If I happen to live until I’m 100, then I’m 2/3 of the way already

Readers of my blog, this is what you can expect here. Believing I have lots to share, I want to write about this time of life–living of course, but knowing my days are dwindling fast. I am not afraid–well, not too much, so I want to express how I feel at this time. I could easily kick tomorrow or wrinkle away for many years to come. Either way there is much to say. I promise honesty, hopefully a few real insights, and humor. This is my platform.
Growing up in the fifties did not prepare me for my current circumstances. Although my house on 14th and Ohio, Quincy, Illinois, remained chaotic most of the time (resembling a dysfunctional “Leave It to Beaver”) my memories are flooded with an aura of safety and long days of doing whatever I wanted.
And then around 1960 everything started to go to hell. Assassinations, protests, wars, craziness took over. Caught unprepared, I hugged my experiences of that comfortable decade I grew up in. Despite all these many years since, I still have a fifties brain. I think you should know this about me.
I’m idealistic and most things are clearly right or wrong.
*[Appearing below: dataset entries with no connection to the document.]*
First-principles data

When a Cl atom (in Cl4Ta; bonded to Ta, and to In of the surface) of reacted TaCl5 (split into Cl4Ta (on In and O) and Cl (on Ga)) on a-InGaZnO4 (6.9 OH/nm²) (surface concentration Γ = 0.86 nm⁻²) is calculated with PBEsol ΔSCF on r2SCAN+rVV10 geometries (remark: its lab check passed, but had no case like this; one small patch, and a learned potential made the glass; the surface is metastable, as it has a lower form; other products may be lower), the Cl 2p3/2 core ionization energy (relative to the vacuum level of the surface with no adsorbate, calibrated using one experimental peak) is 203.36 eV.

Simulation summary

| Compound | Symmetry | Case | Theory | Remark | net μ_spin per cell [μ_B] | Maximum atom-resolved spin moment [μ_B] |
|---|---|---|---|---|---|---|
| InGa₃Al₂N₆ (indium gallium aluminum nitride) | P3m1, #156 | neutral gallium vacancy (V_{Ga}) (site 2 of 3), 36 atoms per supercell | WC | doubtful: the moment doesn't fit the electron count, so bands are partly filled on this k-mesh | 2.878 | 0.683 |
| Ca2Nb2O7 | Fd-3m | Zr substituting for Nb, 1 in 8 | DFT-PBE | doubtful | 0.000 | 0.000 |
| ordered WS₁.₂₅Te₀.₇₅ | Pm, #6 | neutral sulfur-on-tungsten antisite (S_{W}) (site 2 of 4), 24 atoms per supercell | PBE+D3(BJ) | doubtful | 0.102 | 0.031 |
| LaLuO2S | P3m1 | Ca substituting for La, under +1.5% of biaxial strain in the (0001) plane (on the ordered crystal's own axes), 1 in 7 | PBEsol+D3(BJ) | - | 1 | 0.199 |
| triclinic potassium iodate | P1, #1 | silicon atom occupying an iodine lattice site (Si_{I}) (site 4 of 4), with 12.5% silicon | PBE+D3(BJ) | doubtful | 0.000 | 0.000 |
| ordered In₀.₅Al₀.₅P | P3m1, #156 | silicon atom occupying an aluminum lattice site (Si_{Al}), 1 out of 9 | PBE+D3 | doubtful | 0.007 | 0.000 |
| Ge2SiN4 | R3m | Ga substituting for Ge (4-fold site), 1 in 8 | PBEsol+D3 | doubtful | 0.194 | 0.025 |
| Cd2MgZnS3Te | Pm | Tl substituting for Cd (next to 3 S and 1 Te), 1 in 8 | DFT (LDA) | doubtful: the moment doesn't fit the electron count, so bands are partly filled on this k-mesh | 0.801 | 0.185 |
| Na₃ZrF₈ (sodium zirconium fluoride) | Cmcm, #63 | neutral fluorine vacancy (V_{F}) (next to 1 Na and 1 Zr), 24 atoms per supercell | DFT-PBE | - | 1 | 0.392 |
| ferric oxide (Fe₂O₃) | R3̄c, #167 | neutral iron vacancy (V_{Fe}), 40 atoms per supercell | HSEsol | - | 18 | 1.755 |
| ordered W₀.₅Mo₀.₅S₁.₅Te₀.₅ | P3m1, #156 | antimony atom occupying a tungsten lattice site (Sb_{W}) (next to 3 S and 3 Te), 1 out of 6 | PBE+D3(BJ) | doubtful | 0.116 | 0.027 |
| ordered Al₀.₅Ga₁.₅O₃ | Cm, #8 | neutral gallium vacancy (V_{Ga}) (site 3 of 3), 30 atoms per supercell | PW91 | - | 3 | 0.736 |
DFT results

HSE06 predicts that a (110)-oriented InZnNiPd surface (No. 216) (film 10.9 angstroms in thickness) has a DOS within ~0.2 eV of EF of 0.374 states/eV per atom.

r2SCAN predicts that a (010)-oriented AlIr2Mg2 surface (No. 71) (film 5.6 angstroms in thickness) (remark: doubtful) has a DOS within ~0.2 eV of EF of 0.333 states/eV per atom.

EV93 predicts that a (001)-oriented CoRh4 surface (No. 12) (film 11.2 angstroms in thickness) has a DOS within ~0.2 eV of EF of 1.610 states/eV per atom, a spin polarisation of the electronic states near the Fermi level of -6.63 % and a maximum atom-resolved spin moment of 1.842 Bohr magnetons.

HSE06 predicts that AlZn2SrSi (No. 107) has a DOS within ~0.2 eV of EF of 0.197 states/eV per atom.

PBEsol gives a (0001)-oriented Co surface (No. 166) (film 22.6 angstroms in thickness) a DOS within ~0.2 eV of EF of 0.998 states/eV per atom, a spin polarisation of the electronic states near the Fermi level of -70.12 % and a maximum atom-resolved spin moment of 1.899 Bohr magnetons.

PBEsol predicts that the (110) surface of ScHfP2 (I41/amd) (3.7 Å film) (remark: doubtful) has a DOS within ~0.2 eV of EF of 0.494 states/eV per atom.

r2SCAN gives a slab cut parallel to the (010) plane of Pd4InSb3 (approximately 11 Å thick, indexed in the ordered unit cell, with As on the outermost Sb sites) a DOS within ~0.2 eV of EF of 0.535 states/eV per atom.

LDA gives Zn3TiSc2 (No. 123) a DOS within ~0.2 eV of EF of 1.019 states/eV per atom.

optB88-vdW gives a (010)-oriented BiIn2IrO8 surface (No. 65) (film 6.9 angstroms in thickness) (remark: not the ground state) a DOS within ~0.2 eV of EF of 0.233 states/eV per atom, a spin polarisation of the electronic states near the Fermi level of 36.24 % and a maximum atom-resolved spin moment of 0.843 Bohr magnetons.

vdW-DF3-opt1 predicts that the (110) surface of Ti3V2N4 (C2/m) (11.1 Å film) has a DOS within ~0.2 eV of EF of 0.512 states/eV per atom.

HSEsol gives a slab cut parallel to the (0001) plane of Ga2Mn2Si (approximately 10 Å thick, indexed in the ordered unit cell, with In on the outermost Ga sites) a DOS within ~0.2 eV of EF of 0.466 states/eV per atom, a spin polarisation of the electronic states near the Fermi level of -50.45 % and a maximum atom-resolved spin moment of 3.459 Bohr magnetons.

LDA predicts that a (100)-oriented Pd5Pt surface (No. 12) (film 4.5 angstroms in thickness) has a DOS within ~0.2 eV of EF of 2.369 states/eV per atom.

We ran MACE-MPA-0 (machine-learned potential) on Ti5CrMn6 [Immm] and found that its lowest optical phonon at the zone centre (negative if imaginary) is 140.0 cm⁻¹.

When La2Pd2Au3 [C2/m] is calculated with PET-OMAD-S (machine-learned potential), the lowest optical phonon at the zone centre (negative if imaginary) is 38.37 cm⁻¹.

We ran SevenNet-l3i5 (machine-learned potential) on ScNbO4 [Cmmm] and found that its lowest optical phonon at the zone centre (negative if imaginary) is -140.5 cm⁻¹.

When Mg2AgF5 [Cmcm] is calculated with DFT-PBEsol, the lowest optical phonon at the zone centre (negative if imaginary) is 57.32 cm⁻¹, the mean electronic relative permittivity is 2.397 and the long-wavelength refractive index (mean over directions) is 1.548.

We ran DFT-r2SCAN on Fe2PdB2 [P4/mbm] (remark: doubtful) and found that its lowest optical phonon at the zone centre (negative if imaginary) is 83.39 cm⁻¹.

When WMo2TiSe8 [P3m1] is calculated with rVV10, the lowest optical phonon at the zone centre (negative if imaginary) is 14.23 cm⁻¹.

We ran PET-OMat-S (machine-learned potential) on AgGaSnSe4 [Imma] and found that its lowest optical phonon at the zone centre (negative if imaginary) is 43.43 cm⁻¹.

When Ni4GaSn2Sb [I4/mmm] is calculated with PET-OMat-S (machine-learned potential), the lowest optical phonon at the zone centre (negative if imaginary) is -104.1 cm⁻¹.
First-principles data

Ta₃Al₂C [P4₁32, cubic], (110) surface by r2SCAN meta-GGA -> work function Φ 4.23 eV
HfTiCu [P6₃/mmc, hexagonal], (101̄0) surface by r2SCAN meta-GGA -> work function Φ 3.73 eV
Ag₆Ga₇O₁₄ [R3̄, rhombohedral], (112̄3) surface by r2SCAN meta-GGA -> work function Φ 6.11 eV
Ta₂FeOsAl₂ [P2₁/m, monoclinic], (100) surface by r2SCAN meta-GGA -> work function Φ 4.37 eV
TcP [Pnma], (101) surface by r2SCAN meta-GGA -> work function Φ 5.03 eV
AgCu₂O₄ [P2₁/c, monoclinic], (100) surface by r2SCAN meta-GGA -> work function Φ 5.47 eV
Ta3B4 [Immm], (112) surface by r2SCAN meta-GGA -> work function Φ 4.40 eV
DyCoSi [Pnma, orthorhombic], (101) surface by r2SCAN meta-GGA -> work function Φ 2.89 eV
Crystal  Space group  System  experiment  Functional  Remark  Highest optical phonon frequency at Γ [cm^-1]
Ca$_{2}$Ba$_{2}$SiGeSe$_{8}$  Pm, no. 6  at the lattice parameters of Ba$_{2}$Ca$_{2}$SiGeS$_{8}$  -  r2SCAN  without LO-TO splitting  467
NaTlS  P3m1  -  -  HSE06  without LO-TO splitting  206
B2 CoFe  Pm-3m  -3% biaxial strain in the (111) plane  -  HSE06  without LO-TO splitting  312
Mo$_{5}$Nb$_{3}$  Im$\bar{3}$m, no. 229  -  -  PBEsol  without LO-TO splitting  266
Cd3Zn2STe4  Cm  -3.6% biaxial strain in the (010) plane  -  Stillinger-Weber (force field)  without LO-TO splitting  415
GeF$_{4}$  I$\bar{4}$3m, no. 217  under 6 GPa  -  PBEsol+D3(BJ)  without LO-TO splitting  777
Sc$_{2}$NiO  R3m, no. 160  -  -  r2SCAN  without LO-TO splitting  367
BeHgCd2S4  R3m  -  -  HSE06  without LO-TO splitting  616
Cu2STe  P-4m2  -  -  r2SCAN  without LO-TO splitting  327
HgAu$_{2}$SiS$_{3}$Te  Cm, no. 8  -  -  MACE-MPA-0 (machine-learned potential)  without LO-TO splitting  448
SrClBr  R-3m  +1% biaxial strain in the (11-20) plane  -  PBEsol  without LO-TO splitting  171
InPdAgSc  I$\bar{4}$m2, no. 119  at the lattice parameters of ScIrPdIn  -  MACE-MPA-0 (machine-learned potential)  without LO-TO splitting  228
AuNaRb$_{3}$ICl$_{2}$  Pm, no. 6  -  -  r2SCAN  without LO-TO splitting  151
TaNO  C2/m, no. 12  -3% [001] uniaxial strain  unstrained TaNO (P21/c): highest zone-centre phonon = 835 cm⁻¹ (powder, Raman at ambient conditions)  PBEsol  without LO-TO splitting  954
HgCd$_{5}$S$_{6}$  P3m1, no. 156  -  -  PBEsol  without LO-TO splitting  294
Sc3PtGa5  P-62m  -  -  PBEsol  without LO-TO splitting  250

First-principles data

Q: What does DFT-r2SCAN give for a (100) slab of ScMgCo4 (F-43m, No. 216) (terminated by a half layer of Mg, with 2 Co beneath)?
A: The work function Φ is 4.0 eV.

Q: What does DFT-r2SCAN give for a (01-12) slab of Cu3O2 (R-3m, No. 166) (terminated by a half layer of Cu, with O beneath)?
A: The work function Φ is 5.7 eV.

Task: estimate the DFT-r2SCAN result for the (001) surface of D022 VAl3 (I4/mmm) (ending in 2 Al over VAl).
Answer: work function Φ 4.2 eV

Task: estimate the DFT-r2SCAN result for the (100) surface of Sc2MnRh5B2 (P4/mbm) (ending in B over Rh).
Answer: work function Φ 4.8 eV

Q: What does DFT-r2SCAN give for a (10-10) slab of DyNiP (P6_3/mmc, No. 194) (terminated by a half layer of Dy, with NiP beneath)?
A: The work function Φ is 2.9 eV.

Q: What does DFT-r2SCAN give for the (131) surface of Ti3AuAl2 (Cmmm) (ending in Ti3AuAl2 over Ti3AuAl2)?
A: The work function Φ is 4.3 eV.

Q: What does DFT-r2SCAN give for a (010) slab of ordered Ga0.75Al0.25 (Cmmm, No. 65) (terminated by a half layer of Ga, with GaAl beneath)?
A: The work function Φ is 4.3 eV.

Task: estimate the DFT-r2SCAN result for a (101) slab of Hf3Ni4Sb4 (I-42m, No. 121) (Ni-terminated, with HfSb and Ni beneath).
Answer: work function Φ 4.1 eV

Q: What does DFT-r2SCAN give for the (010) surface of ScNiSi3 (Cmmm) (ending in 2 Si over Ni)?
A: The work function Φ is 5.4 eV.

Q: What does DFT-r2SCAN give for a (10-10) slab of GdPdZn (P-62m, No. 189) (Zn-terminated, with Pd beneath)?
A: The work function Φ is 3.9 eV.

Q: What does DFT-r2SCAN give for a (041) slab of YRhB4 (Pbam, No. 55) (terminated by 2 B, with B beneath)?
A: The work function Φ is 4.0 eV.

Q: What does DFT-r2SCAN give for a (11-20) slab of Zr6CoAs2 (P-62m, No. 189) (terminated by 2 Zr, with CoAs2 beneath)?
A: The work function Φ is 3.2 eV.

Sometimes I am that poor fish out of water, my gills working feverishly to no avail.
I straddle the fence somewhat but mostly I’m an anachronism. I belong somewhere else in time, but apparently this is my turn, so I will do my best to meet life head on. I will surely die in around 20 years and that’s if I’m lucky. I have much to say that might be valuable to you all. “Getting old ain’t for sissies,” Bette Davis observed. I agree. And on my way to that inevitable end we all have,I vow to live my life deliberately. And in the meantime, I have lots to say. Come listen and comment.

Comments

  1. I wish you would write non-stop, 24/7/365, because I love everything you say. You are so authentic. Thank you for blogging again. I will cherish every word.